Bank of England (BoE) needs to spell out to consumers what its powers to curb lending will mean for products such as mortgages, the British Bankers’ Association said yesterday.
When it inherits the remit of City regulation from the Financial Services Authority in two years’ time, the BoE will be tasked with macroprudential oversight of the banking system. Deputy governor Charlie Bean said for the first time over the weekend this could include putting “direct constraints” on individuals’ access to credit at the top of the cycle to preserve the health of banks.
The BoE could cap mortgage loan-to-value ratios and demand deposits of up to 25 per cent, Bean said in a speech to American financiers. The limits would be designed to prevent a repeat of the credit crisis, which saw some borrowers granted as much as 125 per cent of their property’s value, leaving them stuck in negative equity when prices tanked.
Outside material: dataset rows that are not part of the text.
Formula, Symmetry, Theory, avg. NN distance at the N site (4 neighbors) [angstrom]
monoclinic GaAlNSb, Pm, DFT-PBE, 2.006
monoclinic In₅AlN₆, Cm, DFT-r2SCAN, 2.124
In3Al5N8, Cm, DFT-PBEsol, 1.999
monoclinic ordered Al₀.₅In₁.₅NAs, Pm, DFT-PBEsol, 2.115
monoclinic In₃GaN₃Sb, Pm, DFT-PBEsol, 2.185
monoclinic ordered In₀.₆Ga₀.₂Al₀.₂N, Cm, DFT-PBE, 2.090
monoclinic ordered Ga₁.₅Al₀.₅NAs, Cm, DFT-PBE, 2.098
monoclinic Ga₅AlNAs₅, Pm, DFT-PBE, 2.120
monoclinic In₄Ga₂N₃As₃, Cm, DFT-PBE, 2.221
InGa3N3As, Cm, DFT-PBEsol, 2.069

Bean said: “There is the option of introducing direct constraints on the terms or availability of credit... The best approach seems likely to involve a portfolio of instruments.”
British Bankers’ Association chief executive Angela Knight welcomed Bean’s suggestions. “What needs to take place now is a proper discussion explaining why at certain times individuals will be restricted in how much they can borrow. The reason these things needs to be discussed is they impact society – rather than just banks – and society needs to understand.”